When Mama Sylvia started fishing 27 years ago, all she had was a small canoe, which she paddled with an oar. PHOTO: BBC
We talk about sustainable development. Often, the definition is relegated to the environment domain alone and does not cover social and human capital. The United Nations has identified gender equality as one of the key Millennium Development Goals, validating the fact that every small victory is a step forward for the larger good. Like Mama Sylvia’s story.
Gertrude Nabukeera, or Mama Sylvia as she is usually known, stands with her arms resting on her hips as she supervises a handful of men unloading the catch from a fishing boat. It’s early in the morning and the boats are bringing their night’s catch in at the Nakatiba landing site, on the island of Bugala in Lake Victoria, Africa’s largest expanse of fresh water. More than 400m long and lined with motor-driven boats, this landing site is owned and run by Mama Sylvia.There are concrete stalls from which she sells the catch of the day, and to the right an icebox the size of a freight container in which she stores the fish.

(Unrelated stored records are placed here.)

Pt -10.398 5.057 28.273
Pt -13.902 2.524 28.497
Pt -6.1 2.471 28.616
Pt -11.974 1.176 29.828
Y -14.725 5.218 29.769
Y -9.297 2.497 29.913
Y -1.454 2.464 29.944
Pt -4.244 3.812 29.96
Pt -12.071 3.88 29.969
Y -7.15 5.165 30.001
Pt -4.337 1.083 30.069
Pt -2.277 5.184 31.119
Pt -13.917 2.434 31.191
Pt -6.238 2.518 31.235
Pt -10.068 5.222 31.178
Pt -8.152 1.122 32.569
Pt -0.49 1.122 32.569
Y -11.031 2.478 32.57
Y -3.369 2.478 32.57
Pt -8.155 3.836 32.567
Pt -0.492 3.836 32.567
Y -12.94 5.197 32.569
Y -5.277 5.197 32.569
Pt -13.872 2.483 33.848
Pt -6.21 2.483 33.848
Pt -10.008 5.197 33.987
Pt -2.346 5.197 33.987
Pt -11.982 1.113 35.194
Pt -4.319 1.113 35.194
Y -9.126 2.478 35.181
Y -1.464 2.478 35.181
Pt -11.969 3.834 35.196
Pt -4.307 3.834 35.196
Y -14.865 5.194 35.17
Y -7.203 5.194 35.17
Pt -13.905 2.482 36.48
Pt -6.243 2.482 36.48
Pt -10.408 5.199 36.929
Pt -2.745 5.199 36.929
Pt -8.219 1.109 37.607
Pt -0.556 1.109 37.607
Pt -8.22 3.852 37.608
Pt -0.558 3.852 37.608
Y -10.95 2.477 37.968
Y -3.287 2.477 37.968
Y -13.145 5.194 38.045
Y -5.482 5.194 38.045
Pt -13.485 2.477 39.03
Pt -5.822 2.477 39.03

The strained slab of Fd-3m YPt2(110) alone (40 Pt and 20 Y atoms), relaxed in r2SCAN+rVV10:
60
Lattice="0 5.4317 0 -15.3247 0 0 0 0 26.88" pbc="T T F"
Pt -13.444 2.462 6.96
Pt -5.783 2.474 6.959
Y -13.107 5.183 8.011
Y -5.444 5.186 8.009
Y -10.944 2.464 8.098
Y -3.285 2.472 8.099
Pt -8.202 1.096 8.434
Pt -0.523 1.098 8.439
Pt -8.188 3.842 8.436
Pt -0.545 3.842 8.431
Pt -10.386 5.179 9.114
Pt -2.725 5.194 9.112
Pt -13.859 2.496 9.509
Pt -6.196 2.454 9.508
Pt -12.032 1.007 10.829
Pt -4.258 1.149 10.849
Pt -11.871 3.727 10.848
Pt -4.32 3.87 10.834
Y -9.087 2.459 10.86
Y -1.43 2.468 10.859
Y -14.819 5.174 10.857
Y -7.151 5.185 10.857
Pt -13.876 2.476 12.128
Pt -6.216 2.467 12.128
Pt -9.984 5.203 12.064
Pt -2.319 5.176 12.064
Pt -8.119 1.11 13.483
Pt -0.457 1.11 13.483
Y -10.998 2.466 13.484
Y -3.336 2.466 13.484
Pt -8.122 3.824 13.48
Pt -0.459 3.824 13.48
Y -12.906 5.185 13.482
Y -5.244 5.185 13.482
Pt -13.839 2.472 14.761
Pt -6.177 2.472 14.761
Pt -9.975 5.185 14.901
Pt -2.313 5.185 14.901
Pt -11.948 1.102 16.107
Pt -4.286 1.102 16.107
Y -9.093 2.466 16.094
Y -1.431 2.466 16.094
Pt -11.936 3.822 16.109
Pt -4.273 3.822 16.109
Y -14.832 5.182 16.083
Y -7.169 5.182 16.083
Pt -13.872 2.47 17.393
Pt -6.209 2.47 17.393
Pt -10.374 5.187 17.843
Pt -2.712 5.187 17.843
Pt -8.185 1.098 18.52
Pt -0.523 1.098 18.52
Pt -8.187 3.84 18.522
Pt -0.525 3.84 18.522
Y -10.916 2.466 18.882
Y -3.254 2.466 18.882
Y -13.111 5.182 18.958
Y -5.449 5.182 18.958
Pt -13.451 2.466 19.943
Pt -5.789 2.466 19.943

The interface (84 O, 40 Pt, 21 Ta and 41 Y atoms), relaxed in r2SCAN+rVV10:
186
Lattice="0 5.4317 0 -15.3247 0 0 0 0 44.8" pbc="T T F"
O -15.123 2.719 6.604
O -10.015 2.719 6.604
O -4.907 2.719 6.604
O -12.018 0.319 6.775
O -6.91 0.319 6.775
O -1.802 0.319 6.775
Ta -10.916 1.507 7.652
Ta -5.808 1.507 7.652
Ta -0.699 1.507 7.652
Y -13.495 4.14 7.694
Y -8.387 4.14 7.694
Y -3.278 4.14 7.694
O -14.704 0.375 8.403
O -9.596 0.375 8.403
O -4.487 0.375 8.403
O -12.231 2.471 8.743
O -7.123 2.471 8.743
O -2.015 2.471 8.743
O -14.879 2.992 9.214
O -9.77 2.992 9.214
O -4.662 2.992 9.214
O -12.284 5.033 9.468
O -7.175 5.033 9.468
O -2.067 5.033 9.468
Y -13.68 1.291 10.294
Y -8.571 1.291 10.294
Y -3.463 1.291 10.294
Ta -11.111 3.819 10.305
Ta -6.002 3.819 10.305
Ta -0.894 3.819 10.305
O -15.076 5.043 11.112
O -9.968 5.043 11.112
O -4.86 5.043 11.112
O -12.457 3.033 11.519
O -7.348 3.033 11.519
O -2.24 3.033 11.519
O -15.19 2.419 11.73
O -10.082 2.419 11.73
O -4.973 2.419 11.73
O -12.599 0.444 12.147
O -7.491 0.444 12.147
O -2.383 0.444 12.147
Ta -11.417 1.658 12.939
Ta -6.309 1.658 12.939
Ta -1.201 1.658 12.939
Y -13.971 4.16 12.939
Y -8.863 4.16 12.939
Y -3.755 4.16 12.939
O -10.236 0.444 13.732
O -5.127 0.444 13.732
O -0.019 0.444 13.732
O -12.748 2.378 14.214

It’s unusual for a woman to be the boss of a fishing business in Uganda, or anywhere else for that matter, but even more surprising is the fact that she herself was once a fisherwoman – one fisherwoman among many, many fishermen.
“I was born right by the lakeside,” she says remembering her early years on the mainland. “Throughout my childhood all I saw around me was fishermen and the business of fishing. I also noticed that it was the fishermen that were the most well off in the community. So I decided I was going to give it a go.”
At the age of 25, in 1989, she started going out on the lake at night to fish.
Later she moved over to Bugala, the largest of the 84 Ssese islands, because the waters there were teeming with fish. But it was a jungle at the time. “This entire place only had four houses,” she says. “We were sharing this place with snakes and there was no electricity. Now the entire island is powered by solar, we’ve started getting piped water and roads are being constructed.”
How come she was the only fisherwoman, I ask her.
“It is a tough and dangerous job” she replies. “When the weather is bad, the lake is a scary place to be with the raging wind and frighteningly high waves.”
When Mama Sylvia started fishing 27 years ago, all she had was a small canoe, which she paddled with an oar. But in 1994 she had saved up enough to buy an engine, and four years later she bought three more. She paid part of the money up front and promised to pay the rest in four months, but cleared the debt in half the time.